_What the task requires:_
Use the post with questions about World War 2 to answer these, marking your answers the same way.
(a) What ages does the post give for the young German soldiers described in accounts of Normandy in 1944?
(b) Who captured the crying German soldier in the well-known picture?
(c) For which soldiers does the writer claim to have no sympathy at all?

_Selected text:_

Hey everyone, I have a few questions about World War 2.
1.) Does anyone know the average age of Wehrmacht soldiers year-by-year during the war? I would guess that between 1942 and 1945 the average age decreased as Germany was starting to taste more and more defeat and requiring more manpower. I've read a few accounts that describe quite a few young (16-18 years old) German soldiers in Normandy in 1944 because manpower was becoming a significant issue. However, I have also learned that there were some much older men defending Berlin in 1945, but not sure how prevalent that was. There's also a pretty well-known picture of either a 15- or 16-year-old German soldier crying after being captured by the American soldiers. Was that age common late in the war?
2.) I'd love to hear any thoughts on the 'clean Wehrmacht myth'. I'm aware that there were some German soldiers who may not have had much knowledge about the atrocities being committed, but I have no idea how prevalent it was for the average Wehrmacht soldier to have genuinely been unaware of how widespread and horrible their war crimes were. But I would venture a guess that there would be a decent probability of Germans on the front-lines (especially the western front) not being exposed or informed about it. Then again, the magnitude was so great that I'm not sure how small or big the portion of the ignorant may have been. I do feel some empathy for the Germans who didn't know about the atrocities, especially the young conscripts, just because war (and WW2 in particular) was absolute hell. And just to be absolutely clear, I know that a very large portion of German soldiers were either complicit or active participants in war crimes, and I have no sympathy for those ones at all. Was there a difference in awareness of Nazi war crimes between Wehrmacht soldiers on the eastern front vs. the western front?

_Data extracts:_
Relaxed structures from a DFT study of these cases:
- (1-ethyl-1,4-cyclohexadiene)(ethylbenzene)ruthenium adsorbed on a full inhibitor layer of trimethoxy(propyl)silane (bound by Si(nPr)(OMe)3 → SiC5H13O2* + CH3O*; 1.7 per nm²) on bare TiN(100)
- the reaction [CH3O]* + Ru(PhEt)(Et-chd) → [CH3O]Ru(PhEt)* + Et-chd (Ru(PhEt)(Et-chd) = (1-ethyl-1,4-cyclohexadiene)(ethylbenzene)ruthenium) at a full inhibitor layer of trimethoxy(propyl)silane (bound by Si(nPr)(OMe)3 → SiC5H13O2* + CH3O*; 1.7 per nm²) on bare TiN(100)
- the reaction Ru(PhEt)(Et-chd) → Ru(PhEt)* + Et-chd* (Ru(PhEt)(Et-chd) = (1-ethyl-1,4-cyclohexadiene)(ethylbenzene)ruthenium) at a full inhibitor layer of trimethoxy(propyl)silane (bound by Si(nPr)(OMe)3 → SiC5H13O2* + CH3O*; 1.7 per nm²) on bare TiN(100)
- (1-ethyl-1,4-cyclohexadiene)(ethylbenzene)ruthenium adsorbed on a full inhibitor layer of trimethoxy(propyl)silane (bound by Si(nPr)(OMe)3 → SiC5H13O2* + CH3O*; 1.7 per nm²), less one molecule per cell, on bare TiN(100)
- the reaction Ru(PhEt)(Et-chd) → Ru(PhEt)* + Et-chd* (Ru(PhEt)(Et-chd) = (1-ethyl-1,4-cyclohexadiene)(ethylbenzene)ruthenium) at a full inhibitor layer of trimethoxy(propyl)silane (bound by Si(nPr)(OMe)3 → SiC5H13O2* + CH3O*; 1.7 per nm²), less one molecule per cell, on bare TiN(100)
- the reaction [CH3O]* + Ru(PhEt)(Et-chd) → [CH3O]Ru(PhEt)* + Et-chd (Ru(PhEt)(Et-chd) = (1-ethyl-1,4-cyclohexadiene)(ethylbenzene)ruthenium) at a full inhibitor layer of trimethoxy(propyl)silane (bound by Si(nPr)(OMe)3 → SiC5H13O2* + CH3O*; 1.7 per nm²), less one molecule per cell, on bare TiN(100)

They can include metastable forms and reference structures, such as a clean host or a free molecule. Learned potentials proposed many of the starting structures, and made any amorphous part.

A slab (C34H70N80O9RuSi3Ti80), relaxed in r2SCAN+rVV10 with the first 80 atoms held:
277
Lattice="13.3585 0 0 0 13.3585 0 0 0 30" pbc="T T F"
N 0 0 6
N 6.679 0 6
Ti 4.676 0.668 6
Ti 11.355 0.668 6
N 2.672 1.336 6
N 9.351 1.336 6
Ti 0.668 2.004 6
Ti 7.347 2.004 6
N 5.343 2.672 6
N 12.023 2.672 6
Ti 3.34 3.34 6
Ti 10.019 3.34 6
N 1.336 4.008 6
N 8.015 4.008 6
Ti 6.011 4.676 6
Ti 12.691 4.676 6
N 4.008 5.343 6
N 10.687 5.343 6
Ti 2.004 6.011 6
Ti 8.683 6.011 6
N 0 6.679 6
N 6.679 6.679 6
Ti 4.676 7.347 6
Ti 11.355 7.347 6
N 2.672 8.015 6
N 9.351 8.015 6
Ti 0.668 8.683 6
Ti 7.347 8.683 6
N 5.343 9.351 6
N 12.023 9.351 6
Ti 3.34 10.019 6
Ti 10.019 10.019 6
N 1.336 10.687 6
N 8.015 10.687 6
Ti 6.011 11.355 6
Ti 12.691 11.355 6
N 4.008 12.023 6
N 10.687 12.023 6
Ti 2.004 12.691 6
Ti 8.683 12.691 6
Ti 0 0 8.112
Ti 6.679 0 8.112
N 4.676 0.668 8.112
N 11.355 0.668 8.112
Ti 2.672 1.336 8.112
Ti 9.351 1.336 8.112
N 0.668 2.004 8.112
N 7.347 2.004 8.112
Ti 5.343 2.672 8.112
Ti 12.023 2.672 8.112
N 3.34 3.34 8.112
N 10.019 3.34 8.112
Ti 1.336 4.008 8.112
Ti 8.015 4.008 8.112
N 6.011 4.676 8.112
N 12.691 4.676 8.112
Ti 4.008 5.343 8.112
Ti 10.687 5.343 8.112
N 2.004 6.011 8.112
N 8.683 6.011 8.112
Ti 0 6.679 8.112
Ti 6.679 6.679 8.112
N 4.676 7.347 8.112
N 11.355 7.347 8.112
Ti 2.672 8.015 8.112
Ti 9.351 8.015 8.112
N 0.668 8.683 8.112
N 7.347 8.683 8.112
Ti 5.343 9.351 8.112
Ti 12.023 9.351 8.112
N 3.34 10.019 8.112
N 10.019 10.019 8.112
Ti 1.336 10.687 8.112
Ti 8.015 10.687 8.112
N 6.011 11.355 8.112
N 12.691 11.355 8.112
Ti 4.008 12.023 8.112
Ti 10.687 12.023 8.112
N 2.004 12.691 8.112
N 8.683 12.691 8.112
N 6.682 0.004 10.231
Ti 4.665 0.691 10.228
Ti 11.361 0.654 10.218
Ti 0.677 1.992 10.206
Ti 7.341 1.998 10.215
N 5.345 2.677 10.245
Ti 3.345 3.331 10.217
Ti 10.033 3.329 10.218
N 1.337 4.009 10.232
N 8.005 4.002 10.239
Ti 5.973 4.679 10.21
Ti 12.692 4.686 10.222
N 10.69 5.346 10.237
Ti 2.026 6.025 10.241
Ti 8.688 6.003 10.223
N 0.008 6.669 10.232
N 6.672 6.677 10.227
Ti 4.658 7.347 10.22
Ti 11.366 7.348 10.203
N 2.669 8.021 10.245
N 9.353 8.017 10.238
Ti 0.658 8.662 10.239
Ti 7.326 8.685 10.226
N 5.337 9.353 10.24
N 12.024 9.351 10.226
Ti 3.344 10.005 10.2
Ti 10.038 10.022 10.194
N 1.336 10.692 10.233
N 8.017 10.688 10.224
Ti 6.003 11.37 10.23
Ti 12.673 11.357 10.208
N 4.001 12.025 10.227
N 10.683 12.019 10.243
Ti 2.012 12.724 10.201
Ti 8.702 12.699 10.208
N 0 -0.001 10.267
N 2.671 1.345 10.263
N 9.355 1.336 10.253
N 12.035 2.667 10.272
N 4.004 5.344 10.264
N 11.339 0.679 12.23
Ti 1.361 4.012 12.221
Ti 8.037 4.099 12.218
Ti 10.658 5.256 12.22
Ti 6.666 6.664 12.216
Ti 9.238 8.028 12.219
Ti 1.264 10.711 12.196
Ti 8.036 10.697 12.203
Ti 4.012 12.123 12.198
N 4.678 0.673 12.345
Ti 9.437 1.339 12.264
N 0.691 2.024 12.299
Ti 5.243 2.713 12.275
Ti 12.055 2.689 12.348
N 3.345 3.354 12.314
N 6.03 4.675 12.317
Ti 0.088 6.643 12.271
N 4.679 7.366 12.318
Ti 2.627 7.919 12.289
N 0.657 8.696 12.343
Ti 5.476 9.348 12.285
Ti 12.041 9.447 12.257
N 10.001 10.001 12.31
N 12.703 11.343 12.35
N 8.684 12.692 12.319
Ti 6.674 13.232 12.263
Ti 13.346 0.012 12.364
N 10.018 3.348 12.374
N 12.688 4.663 12.389
N 2.007 5.996 12.414
N 8.679 6.012 12.407
N 7.354 8.684 12.413
N 6.008 11.353 12.37
Ti 10.672 11.992 12.43
N 1.991 12.698 12.366
Ti 2.643 1.328 12.512
Ti 4.023 5.373 12.488
N 3.314 10.066 12.635
N 7.379 2.028 12.661
N 11.292 7.322 12.665
Ru 11.592 0.538 14.212
Si 7.155 1.772 14.33
Si 11.635 7.485 14.317
Si 3.437 9.855 14.313
O 6.749 0.146 14.444
O 2.645 1.558 14.401
O 4.254 5.428 14.401
O 10.579 11.964 14.377
O 11.88 9.122 14.464
O 5.062 9.564 14.52
H 1.29 3.108 14.59
H 5.81 6.784 14.57
O 13.147 6.809 14.555
O 2.65 8.42 14.581
O 5.797 2.64 14.701
H 3.001 3.553 14.847
H 9.047 10.69 14.848
H 3.083 12.196 14.86
H 9.446 1.514 14.991
C 2.262 2.76 14.998
H 8.588 4.198 14.987
H 6.208 5.098 14.99
C 5.408 5.853 15.027
H 8.753 8.135 14.998
H 5.644 11.911 15.05
H 4.777 0.11 15.089
H 12.673 4.853 15.054
H 1.676 11.264 15.144
H 0.553 1.209 15.227
H 1.025 5.314 15.193
H 12.713 10.817 15.175
C 9.524 11.619 15.213
C 2.761 11.259 15.335
H 8.756 12.401 15.263
C 5.728 12.969 15.291
C 0 5.646 15.356
H 9.994 5.967 15.354
H 0.336 9.338 15.435
H 6.916 9.689 15.358
C 12.688 9.763 15.443
C 8.59 2.055 15.459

_Result of the task:_
(a) 16-18 years old
(b) American soldiers
(c) The German soldiers who were either complicit or active participants in war crimes